From a language perspective, the answer is: it doesn't. Nowhere in the C++ standard does it say how virtual functions are to be implemented. The compiler is free to make sure the correct function is called however it sees fit.
So, what would be gained by replacing the vptr (not the vtable) with an id and dropping the vtable? (replacing the vtable with an id doesn't really help anything whatsoever, once you have resolved vptr, you already know the run-time type)
How does the runtime know which function to actually call?
Consider:
template <int I>
struct A {
virtual void foo() {}
virtual void bar() {}
virtual ~A() {}
};
template <int I>
struct B : A<I> {
virtual void foo() {}
};
Suppose your compiler gives A<0> the ... lets call it vid ... 0 and A<1> the vid 1. Note that A<0> and A<1> are completely unrelated classes at this point. What happens if you say a0.foo() where a0 is an A<0>? At runtime a non-virtual function would just result in a statically dispatched call. But for a virtual function, the address of the function-to-call must be determined at runtime.

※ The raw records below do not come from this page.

Calculated properties

Calculations on PdSnS [Pca2_1, No. 29] with r2SCAN meta-GGA yield a density of 7.25 g/cm³, an energy above competing phases of -36 meV/atom and a cohesive energy of 3.96 eV/atom.
With r2SCAN meta-GGA, we obtain for the (130) surface of Mg3V2O8 [Cmce] an ionization potential of 7.67 eV.
With r²SCAN+U, we obtain for Mn3(AsO4)2 [P4332] a density of 4.77 g/cm³ and an energy above competing phases of 18 meV/atom.
With r²SCAN+rVV10, we obtain for CaMgP8 [P-1, No. 2] an energy of formation of -0.48 eV per atom.
Calculations on Fe9O10 [P-1, No. 2] with r²SCAN+U+rVV10 yield a volume of 10.6 Å³ per atom.
Calculations on InGa2S4 [P1, No. 1] with the study of doping limits (r²SCAN+rVV10, against HSE06's band edges) yield a n-type doping limit below the conduction-band bottom of 1.05 eV.
With r2SCAN meta-GGA, we obtain for Co3Pd [R-3m] a largest atomic moment of 2.07 μB, a magnetisation of 1.44 T, a size of the spin polarisation at Fermi level of 57 % and a lead of parallel spins over the best other order of 4 meV per magnetic atom.
With r2SCAN meta-GGA, we obtain for ZnGeP2 [I-4] an energy of formation of -0.28 eV per atom. Experimentally, ZnGeP2 (I-42d) has a formation enthalpy of -96.7 kJ/mol.
Calculations on Ca3Mn2Si3O12 [C2/c, No. 15] with HSE06 hybrid DFT yield a theoretical least direct gap of 3.04 eV, a density of 3.83 g/cm³ and an energy above competing phases of 17 meV/atom.
Calculations on Li2Ni2InO5 [C2/m, No. 12] with r2SCAN meta-GGA yield an energy of formation of -1.58 eV per atom.
With HSE06 hybrid DFT, we obtain for Bi2O3 [Pa-3, No. 205] a volume of 18.8 Å³ per atom. Experimentally, Bi2O3 (P-421c) has a volume of 16.88 Å³/atom (diffraction).
Calculations on the (001) surface of LiNi2Ga3 [P4/mmm] with learned potential, on a structure that it relaxed and DFT didn't yield an adsorption energy of H by a learned potential, on a structure that it relaxed and DFT didn't of -0.43 eV.
Calculations on Li8Zn4Al2VSbS16 [P2, No. 3] with r²SCAN+rVV10 yield a density of 2.72 g/cm³, an energy above competing phases of 39 meV/atom and a cohesive energy of 3.75 eV/atom.
With r2SCAN meta-GGA, we obtain for a (001)-oriented Mo2IrPt surface [Pmma, No. 51] (slab: large) an adsorption energy of F by r2SCAN of -0.68 eV.
With r²SCAN+U, we obtain for BeB2O4 [Cc, No. 9] a bulk modulus of 245 GPa.
With G0W0 with spin-orbit coupling, we obtain for LiAlGeSiN4 [Pc] a theoretical band gap of 5.63 eV.
Calculations on Hf3Pd6In [P4/mmm, No. 123] with r2SCAN meta-GGA yield a net moment of 0.00 μB per atom.
Calculations on CoGa3O6 [P2_1/m, No. 11] with r²SCAN+U yield a bulk modulus of 187 GPa.
With the study of doping limits (r²SCAN+rVV10, against HSE06's band edges), we obtain for W2Se3S [R3m] a p-type doping limit above the valence-band top of -1.52 eV and a n-type doping limit below the conduction-band bottom of -0.97 eV.
Calculations on In3Hf6N4 [P-6m2, No. 187] with r2SCAN meta-GGA yield a bulk modulus of 159 GPa.
With r2SCAN meta-GGA, we obtain for HeZr10Si6 [P-62m] (no spin) a density of 5.75 g/cm³, a cohesive energy of 5.69 eV/atom and a states at Fermi level of 0.425 per eV per atom.
With rev-vdW-DF2, we obtain for Al3RhS6 [R3, No. 146] a net moment of 0.00 μB per atom.
Calculations on Cs2Rb6K6Si4Te3F24 [I4mm, No. 107] with r2SCAN meta-GGA yield a shear modulus of 8 GPa and a Young's modulus of 20 GPa.
Calculations on Bi3Te2Se [P-3m1] with r²SCAN+D4 yield an energy of formation of -0.28 eV per atom.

If all you had was vid 0 you'd still have to encode which function you want. This would result in a forest of if-else branches, to figure out the correct function pointer.
if (vid == 0) {
if (fid == 0) {
call A<0>::foo();
} else if (fid == 1) {
call A<0>::bar();
} /* ... */
} else if (vid == 1) {
if (fid == 0) {
call A<1>::foo();
} else if (fid == 1) {
call A<1>::bar();
} /* ... */
} /* ... */
This would get out of hand. Hence, the table. Add an offset that identifies the foo() function to the base of A<0>'s vtable and you have the address of the actual function to call. If you have a B<0> object on your hands instead, add the offset to that class' table's base pointer.
In theory compilers could emit if-else code for this but it turns out a pointer addition is faster and the resulting code smaller.